We are now visiting the Saronic Islands, popular because of their beaches and ancient ruins. These seven islands are close to Athens, making them all great day-trip destinations.
Our first stop is Agistri, an island clustered with pine trees and filled with churches, chapels, and sandy beaches, all on top of aqualine waters. The town is very quiet, has a sleepy vibe to it, and is extremely laid back. It would have been fun to rent bikes to ride and explore bur Rich’s stomach is a bit off lately. I think it is all the different flavors of foods he is experiencing.
(06/30) We have stopped in Vathi on our way to Poros. The small, old fishing harbor is on a quay, not very populated, doesn’t have much to do sight-seeing wise, and is even quieter than Agistri. The kids running amok at night were the loudest! I sure hope tourism picks up in July and August to help the many restaurants the town has to offer.
(07/01) I was glad to leave Vathi behind. Despite being small, as I mentioned, it was very noisy way into the night and a bit buggy. My main complaint, though, was with the boat next to us. A party of four older men, the owner being a fat grump, and a crew of one, pulled their large powerboat next to us. The fashion in which the crew-mate was treated was disgusting. As stated, the owner was an out of shape, large ego-ed, sense of entitlement thing, who could barely make it down the passerelle to shore. It was only with the help of his crew-mate that he was safely escorted to his dinner table to meet his other companions.
Here’s my rub; the crew-mate did everything, appeared to be kind and helpful, and was not even invited to dine with everyone. I thought the caste system was dead! I almost asked him to join us for a night cap but knew I’d be in for in with Gramps. I am sure that the gentleman that signed up to be a one man-crew knew his responsibilities but probably not the shallowness of his boss. I hope he is well paid. I could never have crew-mates; I would be serving them coffee! Enough of the soap box…
Leaving Vathi, we motored for a bit, enjoying the warmer weather and admiring the ever changing coastline. Once, I noticed a small black car driving along the road heading to a magnificent home at the end of the point, overlooking the water. The contrast of the salmon colored house to the azure water stunning.

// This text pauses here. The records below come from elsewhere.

Simulation summary

When monoclinic vanadium tantalum niobium carbide VTaNbC3 (Cm, no. 8) is calculated with PBEsol, the mean atomic volume is 10.3 Å^3/atom.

Calculations on the reaction MoF6 → MoF5* + F* at a full inhibitor layer of acetylacetone (enol) (bound by Hacac → C5H7O2* + ½ H2; 2.7 per nm²), less one molecule per cell, on W(110) (clean surface) (surface cell area 1.48 nm²) with r2SCAN+rVV10 (remark: not checked against measurements) yield a reaction energy (from the separated reactants to the adsorbed products) of -4.95 eV.
Calculations on [Cu(OH)4]²⁻(aq) (square planar, doublet) with ωB97M-V/SMD//B3LYP-D4 with no outer waters yield an intrinsic atomic orbital charge on Cu of 1.35 e, a mean intrinsic atomic orbital charge per hydroxide ligand of -0.84 e, an intrinsic atomic orbital charge on the most positive H of 0.354 e and a spin population on Cu of 0.69.
With LAK on r2SCAN geometries, we obtain for a Ga atom (bonded to 5 O; 3.47 Å from the defect) at an O vacancy (charge +2; the missing O was bonded to 3 In and 1 Ga; nearest metals Ga at 2.0 Å, In at 2.3 Å, In at 2.5 Å, In at 2.7 Å and In at 3.3 Å) in In-Ga-O in the amorphous phase (In:Ga at. ratio 1:1) (remark: such values missed their lab check; a learned potential made the glass) a quadrupole coupling C_Q of ⁷¹Ga of 17.4 MHz.
With r2SCAN ΔSCF on r2SCAN+rVV10 geometries, we obtain for a surface Si atom (bonded to 3 Co and Si, and to C of the adsorbate; level with the adsorbate-free surface's top heavy atom) beside intact adsorbed HCHO on clean CoSi2(111) surface with Si–Co–Si trilayer termination (surface coverage 0.91 nm⁻²) (remark: its lab check passed, but had no case like this) a core-level Si 2p3/2 binding energy (from the Fermi level, calibrated to one measured line) of 98.96 eV, a core-level Si 2p3/2 binding-energy shift (relative to the substrate's own line) of -0.43 eV, an initial-state part of the Si 2p3/2 shift (relative to the substrate's own line) of -0.32 eV and a final-state (screening) part of the Si 2p3/2 shift (relative to the substrate's own line) of -0.11 eV.
Calculations on the reaction Ir(CH3)(CO)3* + H* → Ir(CO)3* + CH4* on Al/Ir-terminated IrAl(110) with harmonic transition-state theory on RPBE//rev-vdW-DF2 yield a log10 of the forward rate constant in s⁻¹ (200 °C, per site at unit coverages) of 2.0, a log10 of the forward rate constant in s⁻¹ (300 °C, per site at unit coverages) of 3.9, a log10 of the forward rate constant in s⁻¹ (400 °C, per site at unit coverages) of 5.3 and a log10 of the backward rate constant in s⁻¹ (300 °C, per site at unit coverages) of -1.6.
Calculations on antimony-doped 4H-SiC (P6_3mc) containing 1.3×10²¹ cm⁻³ of substitutional Sb_C (2.78% of that sublattice) (neutral dopant in a periodic supercell, hexagonal site with 4 Si neighbors, undoped r2SCAN lattice parameters, 3m site symmetry, without SOC) with LAK on r2SCAN geometries (remark: not checked against measurements; another form is close in energy, and other methods may prefer it; the valence band edge is ill-defined) yield a computed mean energy of the second-lowest impurity band in the gap (above the valence band edge) of 0.42 eV, a computed bottom of the second-lowest impurity band in the gap (above the valence band edge) of 0.060 eV, a computed top of the second-lowest impurity band in the gap (above the valence band edge) of 0.70 eV, a filling of the second-lowest impurity band in the gap of 100 %, a share on Sb of the second-lowest impurity band in the gap of 33 % and a share on Sb's neighbors of the second-lowest impurity band in the gap of 13 %.
Calculations on the gas-phase silylation MoH2Cp2 + Si2H6 → MoH(SiH3)Cp2 + SiH4 with r2SCAN-D4//ωB97X-D3(BJ) (remark: not checked against measurements) yield a reaction enthalpy at 298 K of -29.4 kJ/mol.
Calculations on the reaction N-H* + Ru(tmm)(CO)3 → N-Ru(CO)3(tmm·H)* (Ru(tmm)(CO)3 = tricarbonyl(trimethylenemethane)ruthenium) at a full inhibitor layer of HCOOH (bound by HCOOH + NH2* → CHO2* + NH3; 4.3 per nm²) on amorphous Si3N4 with 4.3 NH2 and 4.3 NH per nm² (1.16 nm² cell, gas at 10 Pa) with transition-state theory on rev-vdW-DF2//r2SCAN+rVV10 (remark: not checked against measurements; from a constrained structure, not a true saddle; its edge-sharing tetrahedra may be unusually reactive; one patch of a glass that a learned potential made; the slab has a lower form; the true top may be higher; with estimated vibrations) yield a Arrhenius activation energy of the reaction from the adsorbed state (250 °C) of 1.45 eV, a log10 of the rate constant of the reaction from the adsorbed state in s⁻¹ (250 °C) of -0.8, a log10 of the reverse rate constant in s⁻¹ (250 °C) of 3.5 and a log10 of the forward rate per site in s⁻¹, ignoring the reverse reaction (250 °C) of -10.1.
Calculations on an O atom (bonded to 1 In, 1 Ga and 1 Zn; 3.34 Å from the defect) at interstitial H (charge -1; as a hydroxyl; nearest metals Ga at 2.5 Å, In at 2.5 Å, Ga at 2.6 Å, Ga at 3.0 Å and Ga at 3.0 Å) in amorphous InGaZnO_x (In/Ga/Zn molar ratio 2/3/1) with DFT (r2SCAN) (remark: such values missed their lab check; a learned potential made the glass; it may ionize in a larger cell; metals trap two of the electrons, and in HSE06 such forms are almost never as stable as charge +1; the sign means little, as η is near 1) yield a quadrupole coupling C_Q of ¹⁷O of 3.60 MHz and a field-gradient asymmetry η of 0.93.
With r2SCAN-D4//ωB97X-D3(BJ), we obtain for the gas-phase dissociation GaMe2(iBu) → GaMe2 + iBu (remark: not checked against measurements) a bond dissociation energy at 0 K of 2.83 eV.
With LAK on r2SCAN geometries, we obtain for a Ga atom (bonded to 4 O; 3.75 Å from the defect) at an O vacancy (charge +2; the missing O was bonded to 1 In, 1 Ga and 1 Zn; nearest metals Zn at 1.7 Å, In at 2.1 Å, Ga at 2.9 Å, Zn at 3.2 Å and Zn at 3.5 Å) in amorphous InGaZnO4 quenched at 270 K/ps (remark: such values missed their lab check; a learned potential made the glass; includes a lasting rearrangement of the glass) a quadrupole coupling C_Q of ⁷¹Ga of 12.2 MHz.
Calculations on the first intermediate (IM1) of the aqueous In(OH)2(H2O)-OIn(OH)2(H2O) + H3PO4 reaction (In–O cleavage, In2O3 cluster model) (3 further explicit waters, etchant at 1 mol/L, a path on which the metal first binds the new group; at this point: with the bond whole and a new group other than water on the metal) with ωB97M-V/SMD//B3LYP-D4 yield a In-O Wiberg bond order (bond to the leaving group) of 0.39, an intrinsic atomic orbital charge on the central In of 1.60 e and an intrinsic atomic orbital charge on the leaving O of -0.91 e.
With ωB97M(2)//PBE0-D3(BJ), we obtain for the gas-phase reaction OCHNCO → NHCO + CO (remark: the same calculation in ωB97M-V missed its lab check on main-group barriers) an activation enthalpy at 298 K (one step) of 227.6 kJ/mol.
With r2SCAN+rVV10, we obtain for one manganese atom on an unsupported 1H-WS2 monolayer with two neighbouring sulfur vacancies on the upper side (at its adsorption site for approach from above) (remark: this method missed its lab check) a height above the sheet's mid-plane of 1.90 Å.
With r2SCAN+rVV10, we obtain for a surface O atom (bonded to Al, and to Si of the adsorbate; accepting an H bond from O; 0.3 Å above the adsorbate-free surface's top heavy atom) beside the adsorbed product of the step O-H* + SiCl4 → O-SiCl3* + HCl on hydroxylated (0001) surface of α-Al2O3 with a bridging OH density of 15.3 nm⁻² (surface coverage 0.73 nm⁻²) (remark: the product may have lower forms) a bond length O-Al of 1.89 Å, a bond length O-Si (to the adsorbate) of 1.58 Å and a hydrogen-bond length from H to its acceptor (accepted from O) of 2.30 Å.
Calculations on the etch step CH2F2(g) → CH2 (on 1 N) + 2 F (each on 1 Al) (CH2F2 breaking its C-F bond) on clean AlN(10-10) surface (cell area 0.93 nm²) with transition-state theory on r2SCAN+rVV10 (remark: not checked against measurements) yield a log10 of the rate of crossing the barrier in s⁻¹ (from the gas at 1 Torr, per free site, 250 °C) of 2.3, a log10 of the rate of crossing the barrier in s⁻¹ (from the gas at 1 Torr, per free site, 600 °C) of 2.2, a log10 of the rate constant of crossing the barrier in s⁻¹ (from the adsorbed state, 25 °C) of -2.0, a log10 of the rate constant of crossing the barrier in s⁻¹ (from the adsorbed state, 250 °C) of 4.4 and a log10 of the rate constant of crossing the barrier in s⁻¹ (from the adsorbed state, 600 °C) of 7.8.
First-principles data

- SrBr2·6H2O (space group P321): r²SCAN+rVV10 shifted to the HSE06 gap zero-frequency electronic refractive index 1.59, ion-clamped dielectric constant 2.54, refractive index at 589 nm 1.61, birefringence in the long-wavelength limit 0.053, refractive-index anisotropy at 589 nm 0.054, Abbe value 47 [expt.: refractive index 1.557 (single crystal, at 589 nm, in the basal plane)]
- CoRh2Zn (space group Fm-3m): DFT (r2SCAN) Co atomic magnetic moment μ(Co) 2.44 Bohr magnetons, Rh atomic magnetic moment μ(Rh) 0.76 Bohr magnetons
- Tl2ZnSiTe4 (space group I-42m): r²SCAN+rVV10 electron effective mass m* 0.49 m_0
- Ta2IrSe6 (space group C2/m): r²SCAN+rVV10 single-crystal elastic constant C44 36.2 GPa, single-crystal elastic constant C55 33.4 GPa, single-crystal elastic constant C66 25.0 GPa, single-crystal elastic constant C15 11.8 GPa, single-crystal elastic constant C25 8.6 GPa, single-crystal elastic constant C35 29.4 GPa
RPBE//r²SCAN+rVV10 predicts that the reaction Ru(PhEt)(Et-chd) → Ru(PhEt)* + Et-chd* (Ru(PhEt)(Et-chd) = (1-ethyl-1,4-cyclohexadiene)(ethylbenzene)ruthenium) on bare (0001) face of ruthenium (supercell area of 1.01 nm²) (remark: not checked against measurements) has a reaction energy (from the separated reactants to the adsorbed products) of -0.87 eV.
| Formula | Space group | Functional | Result |
|---|---|---|---|
| SrMgC4 | R32 | r²SCAN | total magnetic moment per atom 0.0 μB per atom |
| ordered Ta1.5Nb0.5Os2Ga | R-3m | r²SCAN | theoretical density 16.47 g cm⁻³; atomisation energy per atom 7.20 eV/atom; Fermi-level density of states 0.36 per eV per atom |
| RbOH | Cmc21 | r2SCAN+D3 | mean atomic volume 15 Å³/atom |
| MnNiGa | P-62m | r²SCAN | mean atomic volume 13 Å³/atom |
| Zr2CS | R3m | PET-MAD, harmonic (on a structure that the potential relaxed and DFT didn't) | lowest Γ-point optical phonon frequency from a machine-learned potential (negative if imaginary) 171 1/cm; highest Γ-point phonon frequency without LO-TO splitting (machine-learning potential) 528 1/cm; lowest cell-doubling zone-boundary phonon frequency (MLIP, imaginary modes shown as negative) 91 1/cm; frequency of the most unstable phonon mode with a machine-learned interatomic potential (negative, or 0 if all modes are stable) 0 1/cm; MLIP maximum phonon frequency 544 1/cm; mean phonon frequency ⟨ω⟩ (MLIP) 287 1/cm |
| RbMoF3 | I4/mmm | PBE | maximum magnetic moment on an individual atom 2.83 Bohr magnetons; volume magnetization μ0M 0.48 T; magnitude of the spin polarisation of the Fermi-level density of states 76 %; energy of the lowest non-ferromagnetic order relative to the ferromagnetic state 21 meV per magnetic atom |
| Eu3BeON2 | P4/mmm | r²SCAN | modulus of elasticity in shear 54 GPa; Young's modulus of elasticity 135 GPa |
| LiLu2TaO6 | R3 | r2SCANh | calculated minimum direct energy gap 6.06 eV; theoretical density 8.43 g cm⁻³ |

I wonder what someone does all day in a home so isolated.
Our day ended in Poros, the site of the first naval base in modern Greece and still in use today as a training facility for naval personnel.

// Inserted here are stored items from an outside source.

Calculated properties

| Formula | Symmetry | Case | Method | Remark | Result | measured |
|---|---|---|---|---|---|---|
| InCd3PAs2 | P-6m2, hexagonal | keeping the Zn3InPAs2 lattice | PBE | - | electronic density of states near the Fermi level (within about 0.2 eV) 0.342 states/eV per atom | - |
| Pb2HfSnO6 | P4/mmm | - | PBEsol | - | CBM effective mass 0.28 mₑ | - |
| W3Ge2Si4 | I4/mmm, tetragonal | (001) plane strained biaxially by +2.25% | PET-OMAD-S (machine-learned potential) | - | mean atomic volume 14.4 Å3/atom | - |
| antiperovskite AlTi3C | - | - | PBEsol | - | mean atomic volume 14.2 Å3/atom | - |
| CdSnO2 | P4mm, tetragonal | at 2 GPa | rev-vdW-DF2 | - | lattice parameter a 3.940 Å; cell parameter along the c axis 13.86 Å; ρ_calc 6.091 g/cm^3; mean distance to the closest neighbouring atom 2.208 Å; min. Cd–1NN distance 2.159 Å; largest Cd–ligand distance in the first coordination shell 2.257 Å | - |
| titanium aluminide | P-6m2, hexagonal | +3% (0001) biaxial strain, out-of-plane dimension fixed | PBE | - | lowest Γ-point phonon frequency excluding acoustic modes (imaginary reported as negative) 172.5 cm-1 | - |
| orthorhombic lutetium nickelate | - | - | PBE+U | - | mean atomic volume 10.5 Å3/atom | LuNiO3 (P21/c): volume = 10.31 Å³/atom (diffraction) |
| ScAuZnO4 | R3m, rhombohedral | - | PBE | - | electronic density of states near the Fermi level (within about 0.2 eV) 0.257 states/eV per atom | - |
| Sn2CuAu | P3m1, trigonal | +2% [0001] uniaxial strain | r²SCAN | - | mean atomic volume 20.9 Å3/atom | - |
| M'-type lutetium tantalate | - | - | PBEsol | - | formation energy per atom -3.32 eV per atom | - |
| Ba2TiPbO6 | P4/mmm | - | PBEsol | - | CBM effective mass 0.30 mₑ | - |
| La3Ni5Ge | Imma | - | PBE | - | net magnetization 0.00 μ_B/atom | - |
| Pb3AgAu | C2, monoclinic | -4.5% strain along [001], no Poisson relaxation | r²SCAN | - | electronic density of states near the Fermi level (within about 0.2 eV) 0.391 states/eV per atom; uniaxial stress σ (positive in tension) -2.699 GPa | - |
| MnMgC2O6 | R-3, rhombohedral | - | PET-OMat-S (machine-learned potential) | - | bulk modulus B 98 GPa | - |
| SrPb3 | Pm-3m | -3% biaxial strain in the (001) plane | r²SCAN | - | ρ_calc 9.670 g/cm^3; mean distance to the closest neighbouring atom 3.435 Å; min. Pb–1NN distance 3.435 Å; largest Pb–ligand distance in the first coordination shell 3.543 Å; out-of-plane strain ε⊥ for the (001) orientation 3.013 % | - |
| GeSb2Te4 | I-4m2 | - | r²SCAN | - | mean atomic volume 31.8 Å3/atom | - |
| GaInHgTe4 | Aem2, orthorhombic | - | PBEsol | - | lattice parameter a 8.651 Å; lattice parameter b 8.610 Å; cell parameter along the c axis 12.28 Å; ρ_calc 6.506 g/cm^3; mean distance to the closest neighbouring atom 2.700 Å | - |
| lithium tantalate | P4/mbm, tetragonal | - | MACE-MPA-0 (machine-learned potential) | - | mean atomic volume 11.7 Å3/atom | LiTaO3 (R3c): volume = 10.57 Å³/atom (293 K, diffraction) |
| AlAgCaLi | F-43m, cubic | at 5 GPa | PBEsol | - | electronic density of states near the Fermi level (within about 0.2 eV) 0.542 states/eV per atom; mean Fermi velocity ⟨vF⟩ 4.612 10⁵ m/s | - |
| TaTiSr2O6 | I4/m, tetragonal | - | MACE-MPA-0 (machine-learned potential) | without LO-TO splitting | top zone-centre optical mode 725 cm-1 | - |
| Ti2SnPbO6 | P4/mmm, tetragonal | - | PBE | - | calculated minimum direct band gap 1.260 eV | - |
| Al4CoPt3 | R3, rhombohedral | - | PET-OMat-S (machine-learned potential) | - | bulk modulus B 175 GPa | - |
| CaTiO3 | Pm-3m | on the lattice of SrTiO3 | HSE03 | - | calculated bandgap 3.07 eV | unstrained CaTiO3 (Pnma): band gap = 3.5 eV (approximate value) |
| Hf2TaSi3C6 | P3m1, trigonal | - | PET-MAD-S 1.6 (machine-learned potential) | - | formation energy per atom -0.20 eV per atom | - |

We anchored again to a quay, right off the waterway teeming with power boats, sail boats, super yachts, and packed passenger ferries. The town itself was beautiful, pristine, and bustling with tourists from everywhere. We have been asked several times if we are from England! Like the other towns on a quay, the nightlife was hopping with loud, energetic chatter and even louder music.
Poros was a lovely surprise. It has a maritime museum, lots of boutiques and shops brimming with beautiful finds, restaurants offering fresh excellent, although rich, cuisine, loads of side streets to explore, several old churches, and a soccer field right on the waterway. Markets were plentiful as well as butcher and fish shops, your needs cut to order. It was certainly worth the stop!